A recent report on the state of UT housing reveals that our university's living spaces are falling apart.
The 3D/International report found that UT's residence halls, apartments and fraternity houses are in such bad shape, UT needs to find $26.4 million to make only the most critical repairs.
But that's just the beginning.
The Houston-based firm recommends that a grand total of $161 million is needed to repair things to normal working order on 13 residence halls, seven apartment facilities and 21 fraternity houses.
It's hard to imagine that UT has so many on-campus living options, but it's even more difficult to imagine the university's financial ability to chuck up that much change to do the repairs.
And it gets even worse.
Two of our campus's most aesthetically pleasing buildings are in serious danger.
Strong and Melrose Halls - according to the report - are too far gone to justify the huge amount of money it would take to repair them.
The report recommends that the two be replaced.
This doesn't necessarily mean that they be torn down.

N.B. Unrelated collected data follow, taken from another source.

Predictions of a model fitted to DFT for materials that may not exist.

We ran ML-r2SCAN+rVV10 with HSE06 band edges on 1L BiOI on a TaSe2 electrode (remark: this method failed a lab check) and found that its electron barrier is 0.76 eV.
When Pa3Tl6InS3O26 [R3m, rhombohedral] is calculated with ML-r2SCAN meta-GGA, the bulk modulus is 72 GPa.
We ran ML-r2SCAN meta-GGA on Ba2Pb2Ti3O10 [Fmm2, orthorhombic] and found that its estimated band gap is 2.47 eV.
When a native silicon interstitial in nickel(II) orthosilicate [I-42d, tetragonal] (growth conditions most conducive to defect formation) is calculated with ML-r2SCAN with HSE06 band edges (remark: further charges may be stable), the formation energy with Fermi level in mid gap is 6.31 eV.
We ran ML-r2SCAN meta-GGA on H12C9O [P21, monoclinic] and found that its static dielectric constant is 3.62.
We ran ML-HSE06+SOC on the ZnxCd1−xSe (x = 0.3125)/In0.1875Al0.625Ga0.1875As0.375Sb0.625 interface, pseudomorphic on InP(001) (remark: this method failed a lab check) and found that its electron barrier from the first layer into the second is 0.99 eV.
When Cr(110) on MoB(110) (α-MoB structure) is calculated with ML-r2SCAN+rVV10 (remark: this method failed a lab check), the work of separation is 4.25 J/m².
When Sc5Ru19Bi12 [P-62m] is calculated with ML-r2SCAN meta-GGA, the plasma frequency is 1.98 eV.
When Cs2RbBa2YTe12 [Cm, monoclinic] is calculated with ML-r2SCAN+rVV10, the shear modulus is 11.3 GPa.
We ran ML-r2SCAN meta-GGA on Cs2H7P3O9 [P-1, triclinic] (remark: without LO-TO splitting) and found that its highest zone-center phonon is 3001 cm-1.
When an AlAs(110)/Ca4As2O(101) junction is calculated with ML-r2SCAN+rVV10 with HSE06 band edges, the valence offset (film less substrate) is -0.55 eV.
We ran ML-r2SCAN meta-GGA on SrMnOSe [P21/m, monoclinic] and found that its electronic permittivity is 4.57.
When Mo2Cr2C3 [P4/mmm] is calculated with ML-r2SCAN meta-GGA, the formation energy is 0.05 eV/atom.
When the (001) surface of Sr2HfO4 [I4/mmm] is calculated with ML-r2SCAN meta-GGA, the surface energy is 0.89 J/m2.
We ran ML-r2SCAN+rVV10 on a-Al2O3-Y2O3-Ta2O5 (20 mol% Y2O3 and 14 mol% Ta2O5, balance Al2O3) (remark: a learned potential made the glass) and found that its density is 4.62 g/cm³.
When Ge4BiAs3 [I-42m, tetragonal] is calculated with ML-r2SCAN+rVV10, the bulk modulus is 51.4 GPa.
When a-La0.75Al0.13Si0.12OxNy (N/(N+O) = 0.06) is calculated with ML-r2SCAN+rVV10 (remark: a learned potential made the glass), the Young's modulus is 82 GPa.
When CdSr2F6 [P42/mnm, tetragonal] (at T = 300 K) is calculated with ML-r2SCAN meta-GGA, the isotopically pure lattice thermal conductivity is 2.46 W/(m K).
When LaZrCu10 [Fm-3m, cubic] is calculated with ML-r2SCAN meta-GGA, the estimated band gap is 0.00 eV.
We ran ML-r2SCAN meta-GGA on Ti8NbIn8P7O48 [P1, triclinic] and found that its hole mass is 10.7 m_e.
We ran ML-r2SCAN with HSE06 band edges on Ti3Au on top of AlGaSb2(001) (remark: this method failed a lab check) and found that its electron barrier is 0.47 eV.
We ran an ML model of a dielectric-dependent hybrid+SOC on the β-Al1.25In0.25Ga0.5O3/β-(AlxGa1−x)2O3 (x = 0.25) interface, pseudomorphic on β-AlGaO3(001) (remark: this method failed a lab check) and found that its hole barrier from the first layer into the second is -0.17 eV.
We ran ML-r2SCAN meta-GGA on ScSn2 on top of Si(001) and found that its interface energy is 0.58 J/m².
We ran ML-HSE06+SOC on the AlxGa1−xAs (x = 0.5625)/In0.5Al0.25Ga0.25P interface, pseudomorphic on AlAs0.875P0.125(001) (remark: this method failed a lab check) and found that its electron barrier from the first layer into the second is -0.06 eV.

La₂Ta₂(TeO₄)(PO₄)₄(SO₄) (space group P1, #1)
functional: ML-HSE06
estimated electronic band gap: 4.3 eV

Bi15InV16O64 (space group I-4m2), Bi and In on each other's sites, charge: 0
functional: ML-r²SCAN
total energy change on exchanging the positions of two nearby atoms: 0.6 eV

RbPb₂P₅O₁₅ (space group Pc, #7)
functional: ML-r²SCAN
CBM effective mass: 1.6 m0

Sr2Cu3As4 (space group P-4m2)
functional: ML-r²SCAN
estimated electronic band gap: 0.0 eV

Sc₂HfMoN₄(211) surface (space group Pmmn, #59)
functional: ML-r²SCAN
surface energy σ: 2.2 J m⁻²

Os(0001)/MgWO₄(−111) (wolframite type) stack
functional: ML-r2SCAN+rVV10 with HSE06 band edges
ΦBn: 1.1 eV

Rb₃WH₇ (space group Fmm2, #42)
functional: ML-HSE06
estimated electronic band gap: 2.8 eV

IrSF (space group P3m1, #156)
functional: ML-r2SCAN+rVV10
CBM effective mass: 1.4 m0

ML estimates for real and hypothetical materials

ML-HSE gives BeB4C2N2 [Pnma] a predicted band gap of 1.70 eV.
ML-r²SCAN with HSE06 band edges predicts that AlGaN2 (0001) with a La2Ni3 overlayer (remark: this method failed a lab check) has an n-SBH of 0.85 eV.
ML-r²SCAN+U predicts that the (20-25) face of CaMgMn2B4O12 [R-3m] has an E_vac − E_VBM of 6.77 eV.
ML-r²SCAN+rVV10 gives amorphous Al61P29Si10 oxide (remark: a learned potential made the glass) a mass per unit volume of 2.71 g cm⁻³.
BaZrO3–PbSnO3 heterointerface on SrHfO3(001) by an ML model of a dielectric-dependent hybrid+SOC (remark: this method failed a lab check) => hole barrier from the first layer into the second -0.84 eV
β-Al1.5In0.25Ga0.25O3–β-(In0.25Ga0.75)2O3 heterointerface on β-Ga2O3(010) by an ML model of a dielectric-dependent hybrid+SOC (remark: this method failed a lab check) => hole barrier from the first layer into the second -0.22 eV
La0.5Bi0.5Al0.75Sc0.25O3–BiLuO3 heterointerface on Ca0.5Pb0.5Zr0.5Ge0.5O3(001) by an ML model of a dielectric-dependent hybrid+SOC (remark: this method failed a lab check) => hole barrier from the first layer into the second -0.95 eV
PbTi0.25Ge0.75O3–NaSbO3 heterointerface on NaSbO3(001) by an ML model of a dielectric-dependent hybrid+SOC (remark: this method failed a lab check) => hole barrier from the first layer into the second 1.97 eV
AgNbO3–KNbO3 heterointerface on Ba0.5Sr0.5ZrO3(001) by an ML model of a dielectric-dependent hybrid+SOC (remark: this method failed a lab check) => hole barrier from the first layer into the second 0.41 eV
CaSnO3–PbSnO3 heterointerface on LaScO3(001) by an ML model of a dielectric-dependent hybrid+SOC (remark: this method failed a lab check) => hole barrier from the first layer into the second -1.23 eV
La0.5Y0.5Al0.5Sc0.5O3–Ba0.5Ca0.5Zr0.25Hf0.75O3 heterointerface on AgTa0.25Nb0.75O3(001) by an ML model of a dielectric-dependent hybrid+SOC (remark: this method failed a lab check) => hole barrier from the first layer into the second 0.45 eV
Ba0.5Ca0.5SnO3/LaAl0.5Y0.5O3 on SrTiO3(001) by an ML model of a dielectric-dependent hybrid+SOC (remark: this method failed a lab check) => hole barrier from the first layer into the second -0.73 eV
SrHfO3/Ba0.5Sr0.5Hf0.25Ti0.75O3 on SrTiO3(001) by an ML model of a dielectric-dependent hybrid+SOC (remark: this method failed a lab check) => hole barrier from the first layer into the second -0.51 eV
Ba0.5Ca0.5Hf0.25Sn0.75O3–BaTiO3 heterointerface on LaIn0.5Lu0.5O3(001) by an ML model of a dielectric-dependent hybrid+SOC (remark: this method failed a lab check) => hole barrier from the first layer into the second -0.94 eV
BaHf0.75Ti0.25O3–Ba0.5Sr0.5ZrO3 heterointerface on PbSnO3(001) by an ML model of a dielectric-dependent hybrid+SOC (remark: this method failed a lab check) => hole barrier from the first layer into the second 0.22 eV
YAlO3–NaSbO3 heterointerface on KSbO3(001) by an ML model of a dielectric-dependent hybrid+SOC (remark: this method failed a lab check) => hole barrier from the first layer into the second 0.46 eV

ML-DFT-r2SCAN predicts that monoclinic Ba6In2P in #14 has a g(EF) of 0.591 per eV per atom.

Compound & Functional & Remark & Conduction band step from the first layer to the second layer [eV] \\
\hline
interface of GaAs with In0.375Al0.625As0.9375P0.0625 (substrate: In0.5625Al0.4375P(001)) & ML-HSE06+SOC & this method failed a lab check & 0.34 \\
GaSb/In0.3125Al0.6875As0.75Sb0.25 on GaSb(001) & ML-HSE06+SOC & this method failed a lab check & -0.03 \\
AlP0.875Sb0.125/GaP on AlP0.75Sb0.25(001) & ML-HSE06+SOC & this method failed a lab check & 0.28 \\
interface of In0.5Al0.1875Ga0.3125As with InxGa1−xAs (x = 0.25) (substrate: InP(001)) & ML-HSE06+SOC & this method failed a lab check & -0.12 \\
CuAu(101) on ZrO2(110) (polar orthorhombic hafnia structure) by ML-r2SCAN+rVV10 with HSE06 band edges -> Schottky barrier to the conduction band 2.5 eV
Ba2HgGeTeNi3 [Cm] by ML-r2SCAN meta-GGA -> formation energy from the elements -0.6 eV atom⁻¹
CaBa/a-SiO2 interface by ML-r2SCAN meta-GGA (remark: a learned potential made the glass) -> work of separation with slabs frozen at the interface geometry 3.2 J/m²
SnAl2O4 [P21] by ML-r2SCAN meta-GGA -> G-modulus 37 GPa
lanthanum silicon aluminum oxide glass (Si/(La+Si+Al) = 0.28, Al/(La+Si+Al) = 0.25) by ML-r2SCAN meta-GGA (remark: a learned potential made the glass) -> estimated bandgap with tail states 4.4 eV
orthorhombic Bi2SiO5 [Cmc21], Sn_Bi, Δμ at the growth limit of lowest defect ΔH_f by ML-r2SCAN with HSE06 band edges (remark: further charges may be stable) -> ΔH_f (E_F = E_VBM + E_g/2) 1.7 eV
MgAu2Al [P63/mmc] by ML-r2SCAN meta-GGA -> unscreened plasma frequency 6.5 eV
Li(110) on LiAlO2(100) (γ-LiAlO2 type) by ML-r2SCAN+rVV10 with HSE06 band edges -> Schottky barrier to the conduction band 1.0 eV
Mg5In2Ga [I4/mcm], (321) facet by ML-r2SCAN meta-GGA -> specific surface energy 0.6 J/m²
CoCu2GeAs3 [P4mm], (104) facet by ML-r2SCAN+rVV10 -> specific surface energy 0.9 J/m²
tetragonal ZrS(001)/cubic CdS(110) interface by ML-r2SCAN+rVV10 with HSE06 band edges (remark: this method failed a lab check) -> Schottky barrier to the conduction band -0.1 eV
CaCdTi2Se6 [Pm] by ML-r2SCANh -> estimated bandgap energy 0.6 eV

Neural-network predictions for known or invented materials (not first-principles results)

ML-r2SCAN run on GaNb4C2Sb (No. 187) finished: interband ε2 (1.5 eV) = 27.5
ML-r²SCAN+rVV10 run on amorphous Zr19.6Hf11.5B2.7O66.2 (remark: a learned potential made the glass) finished: mean coordination of the cations = 6.31
ML-r2SCAN run on MnZrSb2 (No. 164) finished: permittivity at 633 nm (ε1) = 3.1
ML-r²SCAN and PBEsol+U run on stannite SnCoAg2S4 finished: largest shear thickness coupling k2 = 1.7 %
ML-r2SCAN run on Mg9Y2Ba (No. 166) finished: plasmonic quality −ε1/ε2 at 633 nm = 0.43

In fact, it is unlikely that that will happen.
What makes the most sense is using the buildings for purposes other than as residence halls.
While this may be upsetting to students and alumni who have lived in Strong and Melrose Halls, it is much better than destroying the buildings.
But what's so unfortunate is that UT allowed these buildings to deteriorate so much.
It would be bad enough if UT had let office buildings slip into states of disrepair (Andy Holt Tower is in near-perfect shape, we're sure), but we're talking about where people live.
Buildings always need repair and maintenance, but a little bit of planning can keep us from breaking the bank.
Most of us know that doing a little work now saves us from doing a whole lot of hard, expensive work later.
Apparently UT hasn't worked enough at maintaining its buildings, and now that it's later, little can be done but watch the repair prices soar.
Just more evidence that "an ounce of prevention is worth a pound of cure" is something our university has never heard before.